- **WHAT YOU HAVE TO DO**:
State whether each of these statements agrees with the theater review below, answering yes or no and quoting the deciding words exactly: (a) the audience at Nichols Theatre sits on all four sides of the stage; (b) the show has almost no costume changes, apart from pieces being added or removed; (c) the Irish characters are dressed in vibrant colors and patterns.

Top of TEXT SEGMENT

Regional Reviews: Chicago
The intimacy of Nichols Theatre, where the audience rises up from the stage on three sides, is particularly well-suited to the play's settings, which include crowded two-room flats, struggling small businesses, and ultimately, a 24-hour lock-in at a recording studio. Joonhee Park's scenic design deploys mismatched, dated, down-at-heel furniture around the entirety of the set, positioning actors in rattan bucket chairs at the ends of aisles; combined with the tightly effective lighting design by Yael Lubetzky, this creates the sense that the entire cast is witnessing (and ignoring) the waves of grief and triumph each of the characters is experiencing. In the moments when Girl and Guy escape to the cliffs above Dublin, Park and Lubetzky inject yet another love story into the show–one to the city itself–as the characters simply stand on chairs in the pool of a tight spot at the center of the stage with a beautiful scatter of pinpoint lights behind them.
Gregory Graham's subtle costume design also contributes to the strong sense of intimate community. Without devolving into stereotype, the vibrant colors and patterns the Czech characters wear, as well as the closer fit and more revealing cut of their costume pieces, contrast with the baggy, muted tweeds and knitwear of the Irish characters. The fact that there are almost no costume changes, other than the addition or removal of pieces here and there, underscores that the ensemble members are individuals who encounter Girl and Guy in various context throughout the city.
The sound design by Christopher M. Laporte and Sarah Ramos deserves special mention. The nine cast members, other than Girl and Guy, freely swap instruments throughout the show. Everything is wireless. This is critical to Spelman's mesmerizing choreography, which captures the swaying bodies of Dubliners on city buses and the way music captivates and calls them to into movement. There is not a single instance where the wrong instrument or voice is brought to the foreground or the mix feels off. The artistry of the sound design culminates in the beautiful a cappella reprise of "Gold" late in the show.
Trying to describe the plot and characters makes it clear how easily a production might lapse into tired clichés dear to the early twenty-first century when John Carney's movie was released. In her careful attention to the many, many love stories that run through the heart of Glen Hansard and Markéta Irglová's music and lyrics, as well as Enda Walsh's book, Spelman and Deitchman lift this production well clear of this danger.
Dana Saleh Omar is no manic pixie dream girl who simply exists to propel Guy on his journey. Omar's portrayal of Girl's insistence on acts of love and devotion, large and small, come across as rooted in her experiences of grief, yet fiercely and honestly celebratory. Certainly her chemistry with Matt Mueller's Guy is arresting, as it must be, but her moments with her mother Baruska (Bethany Thomas) and her roommates, particularly Elisa Carlson's hilariously deadpan yet slinky and sensual Reza, linger in the mind and heart.

Bottom of TEXT SEGMENT
Top of EXTRACTED INFORMATION

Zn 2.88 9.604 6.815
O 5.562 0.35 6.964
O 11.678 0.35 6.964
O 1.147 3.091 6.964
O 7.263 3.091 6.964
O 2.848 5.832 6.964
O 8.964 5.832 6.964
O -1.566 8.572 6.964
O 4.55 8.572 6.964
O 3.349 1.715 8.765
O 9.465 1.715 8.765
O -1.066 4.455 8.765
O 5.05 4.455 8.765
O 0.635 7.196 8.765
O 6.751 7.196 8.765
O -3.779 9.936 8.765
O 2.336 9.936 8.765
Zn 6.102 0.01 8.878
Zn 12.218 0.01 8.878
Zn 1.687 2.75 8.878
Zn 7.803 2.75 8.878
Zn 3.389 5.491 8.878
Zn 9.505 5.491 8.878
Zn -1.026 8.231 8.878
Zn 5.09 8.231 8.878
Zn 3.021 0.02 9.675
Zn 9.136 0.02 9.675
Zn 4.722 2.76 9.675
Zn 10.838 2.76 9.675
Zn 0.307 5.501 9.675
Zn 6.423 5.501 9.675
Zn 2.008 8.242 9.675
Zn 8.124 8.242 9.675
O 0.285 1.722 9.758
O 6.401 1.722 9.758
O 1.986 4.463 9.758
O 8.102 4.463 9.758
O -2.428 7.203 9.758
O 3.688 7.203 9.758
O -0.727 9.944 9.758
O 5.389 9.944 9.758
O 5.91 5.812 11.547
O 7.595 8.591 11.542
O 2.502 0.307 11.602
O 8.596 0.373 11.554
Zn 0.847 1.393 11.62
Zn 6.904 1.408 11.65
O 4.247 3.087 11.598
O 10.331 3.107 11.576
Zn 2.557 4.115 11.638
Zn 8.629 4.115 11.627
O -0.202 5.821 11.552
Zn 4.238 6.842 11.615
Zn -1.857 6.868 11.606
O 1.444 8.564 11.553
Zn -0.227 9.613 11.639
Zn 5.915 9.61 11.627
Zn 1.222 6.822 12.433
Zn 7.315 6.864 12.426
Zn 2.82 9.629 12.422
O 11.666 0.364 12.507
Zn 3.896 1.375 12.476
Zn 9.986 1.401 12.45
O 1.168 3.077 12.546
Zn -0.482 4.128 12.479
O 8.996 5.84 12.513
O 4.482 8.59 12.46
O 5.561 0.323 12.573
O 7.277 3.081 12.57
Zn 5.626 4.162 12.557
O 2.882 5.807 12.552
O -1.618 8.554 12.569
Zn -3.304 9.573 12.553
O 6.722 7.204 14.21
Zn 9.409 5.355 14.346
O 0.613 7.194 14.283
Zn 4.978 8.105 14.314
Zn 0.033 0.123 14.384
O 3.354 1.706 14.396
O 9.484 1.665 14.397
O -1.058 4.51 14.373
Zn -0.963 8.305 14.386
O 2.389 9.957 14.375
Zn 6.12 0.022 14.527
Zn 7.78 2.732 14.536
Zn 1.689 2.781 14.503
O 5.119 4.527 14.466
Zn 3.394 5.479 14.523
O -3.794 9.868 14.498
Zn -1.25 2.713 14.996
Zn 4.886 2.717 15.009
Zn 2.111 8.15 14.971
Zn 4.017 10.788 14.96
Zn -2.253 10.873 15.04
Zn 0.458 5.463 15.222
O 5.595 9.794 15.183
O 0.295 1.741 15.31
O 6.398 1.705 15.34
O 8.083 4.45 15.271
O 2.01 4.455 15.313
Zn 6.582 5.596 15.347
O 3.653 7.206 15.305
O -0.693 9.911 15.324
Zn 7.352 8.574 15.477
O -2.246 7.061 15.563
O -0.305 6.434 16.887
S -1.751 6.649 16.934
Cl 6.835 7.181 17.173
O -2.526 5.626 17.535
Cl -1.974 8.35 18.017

Bottom of EXTRACTED INFORMATION

- **RESULT BELOW**:
(a) No: "the audience rises up from the stage on three sides".
(b) Yes: "there are almost no costume changes, other than the addition or removal of pieces here and there".
(c) No: "the baggy, muted tweeds and knitwear of the Irish characters".